Challenges Facing Brazil's New President
THE Dec. 17 presidential election in Brazil, the first direct one in nearly 30 years, gave a victory to conservative Fernando Collor de Mello over labor leader Lu'is In'acio ``Lula'' da Silva. This second-round balloting capped off a series of ``transitional'' elections that since 1982 have renewed the elected leadership, as voters tended to reject personalities and policies left over from the military dictatorship of 1964 to 1985.
In the Nov. 15 first-round results, candidates representing the coalition behind the discredited Sarney administration gained a mere 5 percent of the vote. The top four front-runners all came from minority parties with reformist slogans and together polled 71 percent of the first ballot total of valid votes.
The characteristics, mood, and choices of Brazil's electorate of 82 million provide some insight into the social circumstances within which Collor will govern. Above all, it is a bifurcated society in which nearly three-quarters of the electorate survives on an income of $75 a month or less, while most of the better-off quarter earns well over that amount.
The candidates of the right and the left each received roughly equal vote shares. During the coalition-building, Collor's adherents came predominantly from center-right ranks, including supporters of the former dictatorship, and Lula's gains came from progressive and leftist sectors. Polls showed Collor's greatest support came from the more conservative interior and the smaller cities, from the frontier Amazon and Center-West regions and the poor Northeast. Lula was somewhat ahead in the developed and modern South and Southeast and well ahead in the large cities. Both candidates drew support from all social classes.

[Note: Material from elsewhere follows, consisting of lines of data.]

Task: estimate the ML-r²SCAN+rVV10 result for amorphous Ti17Te43Ge40 (remark: a learned potential made the glass).
Answer: mass density (ρ) 5.31 g/cm³

Q: What does ML-r²SCAN give for the Ba2LaRuV4O15 (100) surface [P4/mbm]?
A: The specific surface energy is 0.65 J m-2.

Compound & Symmetry & Case & Functional & Remark & Result \\
\hline
AgIn₂AsS₂ & I4̄m2 & Mg on the In site & ML-r2SCAN+rVV10 with HSE06 band edges & further charges may be stable & charge-state transition level (−/0) referenced to the VBM 0.06 eV \\
La₂Rh₃RuGe₄ & P4̄m2 & - & ML-DFT (r2SCAN) & - & unscreened plasma frequency 3.72 eV \\
LuPdO3 & Pnma & (100) surface, from the bulk band edges & ML-r2SCAN+U & - & ionization potential (IP) 5.67 eV \\
Ga₂Mg₁₂Cd₄InFeSe₁₈ & P1 & - & ML-DFT (r2SCAN) & - & predicted Eg 0.65 eV \\
Ti₄PaAl₅(1 0 1) slab & I4/m & - & ML-DFT (r2SCAN) & - & work function Φ 3.92 eV \\
Li3Ga4Co2F18 & P3 & - & ML-HSE06, on the structure from r2SCAN+U & - & ε∞ 2.21 \\
AsS₂ homobilayer & - & - & ML-r2SCAN+rVV10 & this method failed a lab check & separation energy per unit area 0.286 J/m^2 \\
Sr₃Mo₂Ir & P4/mmm & - & ML-DFT (r2SCAN) & - & modulus of elasticity in shear 18.2 GPa \\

{"compound": "RbYIn4I8", "space_group": "P1", "method": "ML-r2SCAN", "electronic permittivity by r2SCAN": 5.21}
{"compound": "rhombohedral HfP₂Se₆", "space_group": "R3", "method": "ML-HSE06", "electronic permittivity": 6.72}
{"compound": "cubic O₈RaSTe₂", "space_group": "Fm-3m", "method": "ML-HSE06", "electronic permittivity": 3.73}
{"compound": "monoclinic AsCsO₄Pb", "space_group": "P2₁/m", "method": "ML-r2SCAN", "electronic permittivity by r2SCAN": 3.19}
{"compound": "orthorhombic Ca₃Li₆Nb₂O₁₁", "space_group": "Pmma", "method": "ML-r2SCAN", "electronic permittivity": 3.58}
{"compound": "trigonal Al₂As₂Cs₂O₇", "space_group": "P-3m1", "method": "ML-HSE06", "electronic permittivity": 2.73}
{"compound": "monoclinic Ho₂MgO₄", "space_group": "C2/m", "method": "ML-HSE06", "electronic permittivity": 3.48}
{"compound": "triclinic C₇H₇N₅O₃", "space_group": "P-1", "method": "ML-HSE06", "electronic permittivity": 2.94}
{"compound": "orthorhombic BeCsS₃V", "space_group": "C222₁", "method": "ML-r2SCAN and r2SCAN+rVV10", "electronic permittivity": 5.53}
{"compound": "tetragonal CsFe₃H₆O₁₄S₂", "space_group": "P4₂nm", "method": "ML-r2SCAN+U and HSE06", "electronic permittivity": 3.04}
{"compound": "Sr4Ta2Mn2ZnN8", "space_group": "P21/c", "method": "ML-HSE06", "electronic permittivity": 5.56}
{"compound": "monoclinic AlLi₇Nb₂O₁₀", "space_group": "P2/c", "method": "ML-r2SCAN", "electronic permittivity": 3.73}
{"compound": "tetragonal LaOSe₂Y", "space_group": "P4/nmm", "method": "ML-HSE06", "electronic permittivity": 6.16}
{"compound": "monoclinic CCs₃O₇PSn", "space_group": "P2₁", "method": "ML-HSE06", "electronic permittivity": 2.58}
{"compound": "TiSb2Se7", "space_group": "P21/c", "method": "ML-r2SCAN", "electronic permittivity": 11.4}
{"compound": "BaPbLa2Ga2O8", "space_group": "P-1", "method": "ML-r2SCAN", "electronic permittivity by r2SCAN": 4.21}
| crystal | functional | remark | Φ_Bn [eV] |
|---|---|---|---|
| TiN(100)/AlAs(110) interface | ML-r²SCAN+rVV10 with HSE06 band edges | this method failed a lab check | 0.95 |
| Zr(0001)/CaO(100) interface | ML-r²SCAN+rVV10 with HSE06 band edges | this method failed a lab check | 0.96 |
# Estimates from a network trained on simulations for possibly hypothetical materials (not calculations)

InY3Te6 in Pnnm, No. 58 | ML-r2SCAN+rVV10, averaged at 300 K | average hole effective mass: 0.5 m₀
C12H14CdCl2N2 in P21/c, No. 14 | ML-r2SCAN+rVV10 | effective mass of a hole (m*h): 4 m₀
TaHf9InO21 in P-1, No. 2 | ML-r2SCAN | effective mass of a hole (m*h): 5 m₀
C7H4ClFO in P21/c, No. 14 | ML-r2SCAN+rVV10 | effective mass of a hole (m*h): 6 m₀
Mn2(CO3)3 in P1 | ML-r2SCAN+U | effective mass of a hole (m*h): 7 m₀
LiSrAgGeS4 in I-4 | ML-r2SCAN, averaged at 300 K, over all directions | average hole effective mass: 0.7 m₀
Al2SrBr8 in C2/m | ML-r2SCAN+rVV10 | effective mass of a hole (m*h): 4 m₀
C2F6BiBr9OS in P-1, No. 2 | ML-r2SCAN+rVV10 | effective mass of a hole (m*h): 7 m₀
Sb2S3O12 in R-3, No. 148 | ML-r2SCAN | effective mass of a hole (m*h): 6 m₀
ZnCd2Te3 in Cc, No. 9 | ML-r2SCAN+rVV10 | effective mass of a hole (m*h): 0.6 m₀
PbCu2Fe3TlS7 in P1, No. 1 | ML-r2SCAN | effective mass of a hole (m*h): 3 m₀
MgB2Se4 in C2/c, No. 15 | ML-r2SCAN | effective mass of a hole (m*h): 0.8 m₀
1. orthorhombic LuAcS3(010) surface [#62]: ML-r2SCAN+rVV10 ionization potential 5.53 eV
2. BSF [P4/nmm], F vacancy, in the growth that favours it most: ML-r2SCAN with HSE06 band edges (remark: further charges may be stable) formation energy with Fermi level in mid gap 1.77 eV
3. rhombohedral ZnAl4As4Se [#160], T = 300 K: ML-DFT (r2SCAN) isotopically pure lattice thermal conductivity 24.1 W/(m K)
4. monolayer WSe2 contacted by RuAl(110): ML-r2SCAN+rVV10 unrelaxed work of separation 1.15 J/m²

copper in P6$_3$/mmc, No. 194, platinum dissolved at low concentration | ML-DFT-r2SCAN | heat of solution from its element: -0.53 eV
film of Fe (110) on TiAl-terminated Ti$_3$AlN (111) | ML-r²SCAN+rVV10 (remark: this method failed a lab check) | work of separation: 4.90 J/m²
Within ML-r2SCAN+rVV10 with HSE06 band edges, Ba(110) in contact with MgF2(101) is found to have a barrier height Φ_Bn of 1.4 eV.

Brazilian voters have weak party loyalties and are increasingly less amenable to voting according to manipulation by traditional political bosses. The mood of the electorate was moderate in view of the current economic situation. Major concerns expressed include inflation, unemployment, declining living standards, crime, and government corruption and ineffectiveness, all themes to be pressed upon the incoming administration scheduled to take office on March 15.
Voters are mistrustful of politicians and impatient for reform of the system that has caused so much personal economic sacrifice. The nation has not yet polarized, nor has the public given up on democracy because of its pessimism and disillusionment with the first civilian administration after two decades of military rule.
During the campaign, however, serious issues were raised about the governability of Brazil, which operates under a 1988 constitution still to be fully implemented, borders on hyperinflation, and is burdened by internal and foreign debts on which even the interest payments cannot be made. Just as President Sarney's popularity plummeted as inflation raced out of control, so Collor must produce short-term results on long-term problems if he is to govern. At the very least, Lula's strong showing serves as a warning to the privileged classes to address seriously what Brazilians refer to as the ``social debt.''
Brazil's unstable party system reflects voter preferences well in elections, but has been less capable of forming a workable legislative consensus. Stability under the newly enhanced role for Congress demands a mixture of party discipline and compromise uncharacteristic of either Congress or the party system. Collor's Gaullist-like campaign stance of being above party, in direct touch with the nation, and unwilling to compromise, is a style unfavorable for effective relations with Congress. Collor could adopt some surprisingly populist solutions if he follows the social democratic line that he tried to identify with during and after the campaign.
Political discourse in Brazil is still much more affected by national memories and personalities and by the national position in the world than by Northern Hemisphere theses about the ``end of history,'' or the reappraisals of Marxism and capitalism. Brazil, which has had its political ``openness'' under five years of civilian governance, is now very much due for a perestroika. Radical restructuring of the state for efficiency and social performance is as necessary in Brazil as in Eastern Europe, for reasons of social justice and international economic competitiveness. Yet the intractability of the statist Brazilian system, nominally capitalist, may be just as great as that of some East European states and may require just as much public pressure and hard work to overcome.